Oscars: Czech Republic Selects 'Lost in Munich' for Foreign-Language Category
Petr Zelenka's absurdist black comedy features a 90-year-old talking parrot that spouts racist slogans.
The Czech Film and Television Academy has submitted Petr Zelenka's Lost in Munich for consideration in the race for the best foreign-language film Oscar.
A farce that combines serious commentary on major issues in Czech history — the title is a reference to the Munich Agreement of 1938, in which Britain and France allowed Nazi Germany to carve up Czechoslovakia — with Zelenka's characteristic humor, the film features a 90-year-old talking parrot that spouts racist slogans and ruffles diplomatic feathers.

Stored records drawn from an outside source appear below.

DFT results

Task: estimate the MS1 result for Sn on the In site (site 1 of 3) in In2Pt3 (P6_3/mmc) (sublattice concentration 1/16).
Answer: density of states within about 0.4 eV of the Fermi level 0.214 states/eV per atom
Calculated properties

[HISS] an O vacancy with added S near the interface of amorphous HfO2 on amorphous In2O3, 0.6 Å into the amorphous In2O3 from interface 1 (remark: one site in one model; shallow levels aren't counted; the passivant doesn't stay bonded at the defect; includes a wider rearrangement of the stack): equilibrium charge state for EF = E_VBM of a-In₂O₃ = 4 e, charge state of lowest formation energy at the conduction band minimum of amorphous In₂O₃ = 0.00 e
{"compound": "hafnium vanadium sulfide (HfVS₄)", "space_group": "P4̄m2", "method": "DFT (PBE)", "density of states within about 0.2 eV of the Fermi level [states/eV per atom]": 0.529, "spin polarisation near the Fermi level [%]": 86.29, "largest spin moment on one atom [μB]": 1.272}
{"compound": "Co-Ir compound Co₂Ir", "space_group": "I4/mmm", "method": "DFT (PBE)", "remark": "not the ground state; doubtful", "density of states within about 0.2 eV of the Fermi level [states/eV per atom]": 1.449}
{"compound": "silver gallium vanadium telluride (Ag₂GaVTe₄)", "space_group": "I4̄", "method": "DFT-LDA", "calculated band gap [eV]": 0.00}
{"compound": "Ge₅Si₁₁", "space_group": "Pm", "system": "-0.5% (001) biaxial strain", "method": "MACE-MPA-0 (machine-learned potential)", "energy relative to the unstrained cell [meV/atom]": 0.629, "mean in-plane stress, positive in tension [GPa]": -0.950}
{"compound": "Ga₃Se₂S", "system": "two-dimensional (2D) nanosheet", "method": "PBE0@PBE", "calculated band gap [eV]": 3.66}
{"compound": "half-Heusler DyNiSb", "method": "MACE-MPA-0 (machine-learned potential)", "volume [Å³/atom]": 21.5, "lab value": "volume = 20.92 Å³/atom (diffraction)"}
{"compound": "Sc-Cu compound ScCu₂", "space_group": "P6/mmm", "system": "external pressure of 3 GPa", "method": "SevenNet-0 (machine-learned potential)", "volume [Å³/atom]": 15.4}
{"compound": "WMoSSe3", "space_group": "Cm", "system": "+1.8% shear strain between [010] and [100]", "method": "HSE06@PBE", "remark": "doubtful: the k-points may have missed a band edge, or a crossing of bands", "calculated smallest direct gap [eV]": 1.790}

Computed values

Crystal	System	Theory	Remark	Shortest bond from adsorbate H to surface Co [Å]
atomic H adsorbed on Co(0001), with a full layer of H in fcc hollows	surface concentration 1.19E14 cm-2	rev-vdW-DF2	-	1.73
atomic hydrogen on the cobalt/silicon-terminated CoSi(100) surface precovered with chlorine at 8.5 atoms/nm²	in-plane cell area 1.17 nm²	rev-vdW-DF2	the surface itself rearranges	1.63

First-principles data

| compound | space group | functional | V/N [Å3/atom] |
|---|---|---|---|
| Ni3K2Te4 | Fmmm | r²SCAN+rVV10 | 27 |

What begins as the story of Sir P, a nonagenarian parrot that once belonged to French prime minister Edouard Daladier, which is brought back to Prague as a living relic of the time of the Munich Agreement, shifts into mockumentary mode when Pavel, a desperate journalist suffering from a mid-life crisis, steals the bird and sparks a major diplomatic crisis.
Dubbed "a witty flight of fancy with a deceptively serious heart" in The Hollywood Reporter's review, the film won two top national awards for best screenplay and best editing and also is part of the European Film Awards selection for 2016.
Produced by Prague's Lucky Man Films, which also is handling world sales, Lost in Munich stars Martin Mysicka as the hapless Pavel.
The Czechs last won an Oscar in 1996 for Jan Sverak's Kolya and have twice made it into the final five in the foreign-language category.
Zelenka's film The Karamazovs was the national submission in the foreign-language category in 2008.